Elektor Team

World’s first aircraft from 3D printer

December 10, 2013 | 14:37
World’s first aircraft from 3D printer
World’s first aircraft from 3D printer

Engineers at the University of Southampton, UK, have designed and flown the world’s first ‘printed’ aircraft, which could revolutionize the economics of aircraft design.

 

The SULSA (Southampton University Laser Sintered Aircraft) plane is an unmanned air vehicle (UAV) whose entire structure has been printed, including wings, integral control surfaces and access hatches.
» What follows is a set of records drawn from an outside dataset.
Relaxed structures: ScTaPb2Ge2

Biaxial strain was applied to ScTaPb2Ge2 in the (100) plane. Positive strain is tensile. Indices refer to the conventional cell of the ordered crystal (C2). The atoms and the rest of the lattice relaxed, so that the only stress is the imposed one.

ScTaPb2Ge2 (C2), +1.5% biaxial strain in the (100) plane, relaxed in PBE (GPAW):
{"group": "C2", "cell": {"a": 5.632, "b": 9.531, "c": 5.546, "beta": 120.08}, "sites": [["Ge", "2a", 0, 0.8236, 0], ["Ge", "2b", 0, 0.569, 0.5], ["Pb", "2a", 0, 0.1675, 0], ["Pb", "2b", 0, 0.9192, 0.5], ["Sc", "2a", 0, 0.5084, 0], ["Ta", "2b", 0, 0.2621, 0.5]]}

ScTaPb2Ge2 (C2), +3% biaxial strain in the (100) plane, relaxed in PBE (GPAW):
{"group": "C2", "cell": {"a": 5.621, "b": 9.671, "c": 5.513, "beta": 118.85}, "sites": [["Ge", "2a", 0, 0.8214, 0], ["Ge", "2b", 0, 0.5714, 0.5], ["Pb", "2a", 0, 0.1667, 0], ["Pb", "2b", 0, 0.9207, 0.5], ["Sc", "2a", 0, 0.5035, 0], ["Ta", "2b", 0, 0.2662, 0.5]]}

ScTaPb2Ge2 (C2), +4.5% biaxial strain in the (100) plane, relaxed in PBE (GPAW):
{"group": "C2", "cell": {"a": 5.607, "b": 9.812, "c": 5.482, "beta": 117.57}, "sites": [["Ge", "2a", 0, 0.8196, 0], ["Ge", "2b", 0, 0.5738, 0.5], ["Pb", "2a", 0, 0.1657, 0], ["Pb", "2b", 0, 0.922, 0.5], ["Sc", "2a", 0, 0.498, 0], ["Ta", "2b", 0, 0.2709, 0.5]]}

ScTaPb2Ge2 (C2), +4.5% biaxial strain in the (100) plane, other dimensions held, relaxed in PBE (GPAW):
{"group": "C2", "cell": {"a": 5.704, "b": 9.812, "c": 5.637, "beta": 119.1}, "sites": [["Ge", "2a", 0, 0.821, 0], ["Ge", "2b", 0, 0.5681, 0.5], ["Pb", "2a", 0, 0.1692, 0], ["Pb", "2b", 0, 0.9204, 0.5], ["Sc", "2a", 0, 0.5054, 0], ["Ta", "2b", 0, 0.2659, 0.5]]}
Relaxed structures from a DFT study of these cases:
- bulk tetragonal (P4mm) BaTiO3; at -3% biaxial strain in its (001) plane
- bulk cubic perovskite SrRuO3; stress-free
- a shorted capacitor of tetragonal (P4mm) BaTiO3 (001) between SrO-ended SrRuO3(001) electrodes; 17 cation planes thick, ending in TiO2, at -3% biaxial strain, cubic perovskite SrRuO3 strained to fit the film, abrupt single-domain model

They can include metastable forms, forms that only their symmetry keeps from distorting, and reference structures, such as a clean host or a free molecule. Many lattices were held, and may come from another functional. Learned potentials proposed many of the starting structures, and made any amorphous part.

A periodic stack of film and electrode (8 Ba, 36 O, 3 Ru, 4 Sr and 9 Ti atoms), relaxed in r2SCAN+rVV10 with its third lattice vector free:
60
Lattice="3.8463 0 0 0 3.8463 0 0 0 49.8288" pbc="T T T"
Ba 0 0 0.11
O 1.923 0 2.111
O 0 1.923 2.111
Ti 1.923 1.923 2.297
O 1.923 1.923 4.139
Ba 0 0 4.316
O 1.923 0 6.33
O 0 1.923 6.33
Ti 1.923 1.923 6.52
O 1.923 1.923 8.361
Ba 0 0 8.535
O 1.923 0 10.551
O 0 1.923 10.551
Ti 1.923 1.923 10.743
O 1.923 1.923 12.582
Ba 0 0 12.755
O 1.923 0 14.768
O 0 1.923 14.768
Ti 1.923 1.923 14.959
O 1.923 1.923 16.798
Ba 0 0 16.97
O 1.923 0 18.98
O 0 1.923 18.98
Ti 1.923 1.923 19.17
O 1.923 1.923 21.01
Ba 0 0 21.184
O 1.923 0 23.197
O 0 1.923 23.197
Ti 1.923 1.923 23.388
O 1.923 1.923 25.228
Ba 0 0 25.401
O 1.923 0 27.414
O 0 1.923 27.414
Ti 1.923 1.923 27.605
O 1.923 1.923 29.447
Ba 0 0 29.618
O 1.923 0 31.623
O 0 1.923 31.623
Ti 1.923 1.923 31.781
O 1.923 1.923 33.598
Sr 0 0 33.759
O 1.923 0 35.588
O 0 1.923 35.588
Ru 1.923 1.923 35.67
Sr 0 0 37.725
O 1.923 1.923 37.658
O 1.923 0 39.683
O 0 1.923 39.683
Ru 1.923 1.923 39.725
O 1.923 1.923 41.713
Sr 0 0 41.782
O 1.923 0 43.739
O 0 1.923 43.739
Ru 1.923 1.923 43.823
O 1.923 1.923 45.764
Sr 0 0 45.921
O 1.923 0 47.721
O 0 1.923 47.721
Ti 1.923 1.923 47.891
O 1.923 1.923 49.75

It was printed on an EOS EOSINT P730 nylon laser sintering machine, which fabricates plastic or metal objects, building up the item layer by layer.

 

No fasteners were used and all equipment was attached using ‘snap fit’ techniques so that the entire aircraft can be put together without tools in minutes. The project team worked in partnership with 3T RPD who undertook the manufacture and detailing of the design, as well as supplying laser sintering knowledge and expertise.

 

The electric-powered aircraft, with a 2-metres (6.5 ft.) wingspan, has a top speed of nearly 100 miles per hour, but when in cruise mode is almost silent. The aircraft is also equipped with a miniature autopilot developed by Dr Matt Bennett, one of the members of the team.

 

Laser sintering allows the designer to create shapes and structures that would normally involve costly traditional manufacturing techniques. This technology allows a highly-tailored aircraft to be developed from concept to first flight in days. Using conventional materials and manufacturing techniques, such as composites, this would normally take months. Furthermore, because no tooling is required for manufacture, radical changes to the shape and scale of the aircraft can be made with no extra cost.

 

This project has been led by Professors Andy Keane and Jim Scanlan from the University’s Computational Engineering and Design Research group. SULSA is part of the EPSRC-funded DECODE project, which is employing the use of leading edge manufacturing techniques, such as laser sintering, to demonstrate their use in the design of UAVs.